#### EXERCISE AIM:
Please answer these from the guest biographies for the 2021 Perth Poetry Festival, marking your answers (a), (b) and (c).
(a) Which guest poet is listed with "SA"?
(b) At what age did Annamaria Weldon migrate to Australia?
(c) In what month and year did UWAP publish Stone Mother Tongue?

#### PAGE TEXT:
2021 Perth Poetry Festival Guest Biographies

Festival Patron
Annamaria Weldon

Guest poets include;
RikTheMost (Rikki Livermore, NZ)
David McCooey (Vic)
Jill Jones (SA)

with local poets;
Cass Lynch
Emily Sun
Alexander Te Pohe
Miriam Wei Wei Lo

PATRON

Annamaria Weldon

Annamaria Weldon By the time she was ten, Annamaria Weldon had lived in North Africa, Britain, Central America and Malta and had spoken four languages. She migrated to Australia at the age of 34 from Malta, her birth island, where she had been working as a bilingual journalist and had just completed her first collection of published poetry. These early travels and mid-life relocation developed her special interest in cultural diversity, belonging and ecological awareness. 
 
The latest of her four books, Stone Mother Tongue (UWAP October 2018), includes poems about her birth island’s stone-age goddess culture and the Maltese language. Weldon’s earlier book with UWAP, The Lake’s Apprentice (2014) includes poetry, nature essays, photographs and many references to Noongar names for flora and fauna. Writing Residencies with Symbiotica at the University of Western Australia and in Malta at St James Cavalier, facilitated field research for both these books.

#### SOURCE DATA:
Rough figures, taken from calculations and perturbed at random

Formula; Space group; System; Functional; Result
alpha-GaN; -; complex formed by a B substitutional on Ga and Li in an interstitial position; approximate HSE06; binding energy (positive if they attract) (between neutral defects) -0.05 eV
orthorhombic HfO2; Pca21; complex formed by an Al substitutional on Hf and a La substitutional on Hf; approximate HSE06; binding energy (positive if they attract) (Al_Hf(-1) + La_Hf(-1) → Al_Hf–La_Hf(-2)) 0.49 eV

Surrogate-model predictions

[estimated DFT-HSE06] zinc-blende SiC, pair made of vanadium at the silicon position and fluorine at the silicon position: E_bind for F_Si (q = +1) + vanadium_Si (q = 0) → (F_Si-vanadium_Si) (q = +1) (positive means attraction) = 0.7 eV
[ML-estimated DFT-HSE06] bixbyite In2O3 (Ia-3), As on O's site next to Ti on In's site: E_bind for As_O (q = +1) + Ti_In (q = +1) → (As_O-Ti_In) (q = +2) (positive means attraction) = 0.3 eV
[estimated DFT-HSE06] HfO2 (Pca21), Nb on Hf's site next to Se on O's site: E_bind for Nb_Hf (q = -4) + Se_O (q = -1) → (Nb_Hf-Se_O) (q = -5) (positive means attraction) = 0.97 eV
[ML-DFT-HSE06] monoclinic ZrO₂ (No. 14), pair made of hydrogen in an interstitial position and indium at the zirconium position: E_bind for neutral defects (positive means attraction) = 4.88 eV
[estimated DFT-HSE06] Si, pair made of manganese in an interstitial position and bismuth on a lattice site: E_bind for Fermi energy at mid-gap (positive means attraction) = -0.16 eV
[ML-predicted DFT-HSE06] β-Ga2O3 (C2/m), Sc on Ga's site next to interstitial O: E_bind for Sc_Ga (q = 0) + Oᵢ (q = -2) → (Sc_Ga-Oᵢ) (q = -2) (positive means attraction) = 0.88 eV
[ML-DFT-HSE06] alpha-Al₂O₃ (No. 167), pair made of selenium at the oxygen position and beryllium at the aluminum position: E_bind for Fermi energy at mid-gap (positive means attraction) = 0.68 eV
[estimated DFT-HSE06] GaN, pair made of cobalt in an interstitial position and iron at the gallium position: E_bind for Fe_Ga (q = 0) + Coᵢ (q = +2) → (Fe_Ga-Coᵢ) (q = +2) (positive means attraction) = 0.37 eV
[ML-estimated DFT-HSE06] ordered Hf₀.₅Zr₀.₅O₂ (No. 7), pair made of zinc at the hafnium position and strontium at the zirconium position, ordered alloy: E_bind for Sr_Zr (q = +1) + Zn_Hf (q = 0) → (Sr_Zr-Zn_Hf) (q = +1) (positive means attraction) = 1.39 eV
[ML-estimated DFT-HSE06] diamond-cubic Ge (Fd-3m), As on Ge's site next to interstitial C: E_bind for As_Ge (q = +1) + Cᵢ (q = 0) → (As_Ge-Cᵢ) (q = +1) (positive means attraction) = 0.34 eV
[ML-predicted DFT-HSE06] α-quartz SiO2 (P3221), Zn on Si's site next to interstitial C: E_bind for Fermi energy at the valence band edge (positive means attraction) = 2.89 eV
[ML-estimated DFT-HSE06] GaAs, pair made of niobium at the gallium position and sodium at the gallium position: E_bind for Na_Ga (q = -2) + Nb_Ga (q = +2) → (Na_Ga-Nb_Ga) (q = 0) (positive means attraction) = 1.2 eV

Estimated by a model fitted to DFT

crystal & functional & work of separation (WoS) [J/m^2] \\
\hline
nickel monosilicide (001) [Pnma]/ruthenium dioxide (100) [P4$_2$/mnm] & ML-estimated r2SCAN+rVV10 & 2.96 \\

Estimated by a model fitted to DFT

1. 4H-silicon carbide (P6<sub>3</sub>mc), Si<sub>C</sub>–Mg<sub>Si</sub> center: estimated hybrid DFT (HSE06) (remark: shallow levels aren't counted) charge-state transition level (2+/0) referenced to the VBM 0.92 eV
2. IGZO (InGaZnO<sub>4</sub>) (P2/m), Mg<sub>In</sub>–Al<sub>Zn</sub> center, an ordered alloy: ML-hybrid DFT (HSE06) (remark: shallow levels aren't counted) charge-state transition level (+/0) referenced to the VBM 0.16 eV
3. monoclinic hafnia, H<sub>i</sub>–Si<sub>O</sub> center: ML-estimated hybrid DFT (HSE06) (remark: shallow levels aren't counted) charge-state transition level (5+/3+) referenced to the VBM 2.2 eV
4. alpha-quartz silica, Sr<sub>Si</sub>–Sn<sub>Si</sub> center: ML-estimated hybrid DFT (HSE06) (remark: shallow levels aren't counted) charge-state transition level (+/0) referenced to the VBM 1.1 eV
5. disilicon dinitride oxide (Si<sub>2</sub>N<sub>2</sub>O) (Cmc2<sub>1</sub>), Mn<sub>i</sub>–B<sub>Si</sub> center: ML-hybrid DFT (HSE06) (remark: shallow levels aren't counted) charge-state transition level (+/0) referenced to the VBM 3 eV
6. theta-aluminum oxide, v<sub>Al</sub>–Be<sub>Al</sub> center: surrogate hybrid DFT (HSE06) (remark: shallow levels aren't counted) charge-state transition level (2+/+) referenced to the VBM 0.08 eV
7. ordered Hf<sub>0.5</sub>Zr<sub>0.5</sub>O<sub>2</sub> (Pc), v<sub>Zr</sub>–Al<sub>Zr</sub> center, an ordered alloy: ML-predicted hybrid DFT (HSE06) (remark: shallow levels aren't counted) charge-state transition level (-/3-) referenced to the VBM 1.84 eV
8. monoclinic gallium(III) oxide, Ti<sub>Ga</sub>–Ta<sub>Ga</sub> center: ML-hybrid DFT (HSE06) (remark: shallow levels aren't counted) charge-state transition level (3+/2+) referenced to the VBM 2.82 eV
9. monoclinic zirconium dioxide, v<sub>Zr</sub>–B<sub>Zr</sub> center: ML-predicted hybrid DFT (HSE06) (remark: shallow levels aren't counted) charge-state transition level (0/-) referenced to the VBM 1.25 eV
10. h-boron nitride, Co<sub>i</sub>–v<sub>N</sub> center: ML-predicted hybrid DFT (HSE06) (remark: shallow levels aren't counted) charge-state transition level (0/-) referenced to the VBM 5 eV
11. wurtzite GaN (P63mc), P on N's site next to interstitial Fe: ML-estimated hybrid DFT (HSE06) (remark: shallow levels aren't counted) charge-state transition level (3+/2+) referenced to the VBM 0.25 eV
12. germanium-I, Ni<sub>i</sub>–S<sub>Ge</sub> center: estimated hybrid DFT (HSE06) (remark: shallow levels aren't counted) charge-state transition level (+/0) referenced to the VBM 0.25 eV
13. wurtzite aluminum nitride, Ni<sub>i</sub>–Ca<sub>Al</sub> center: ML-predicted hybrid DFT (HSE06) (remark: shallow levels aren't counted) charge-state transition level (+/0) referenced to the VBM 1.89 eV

#### YOUR RESPONSE:
(a) Jill Jones
(b) 34
(c) October 2018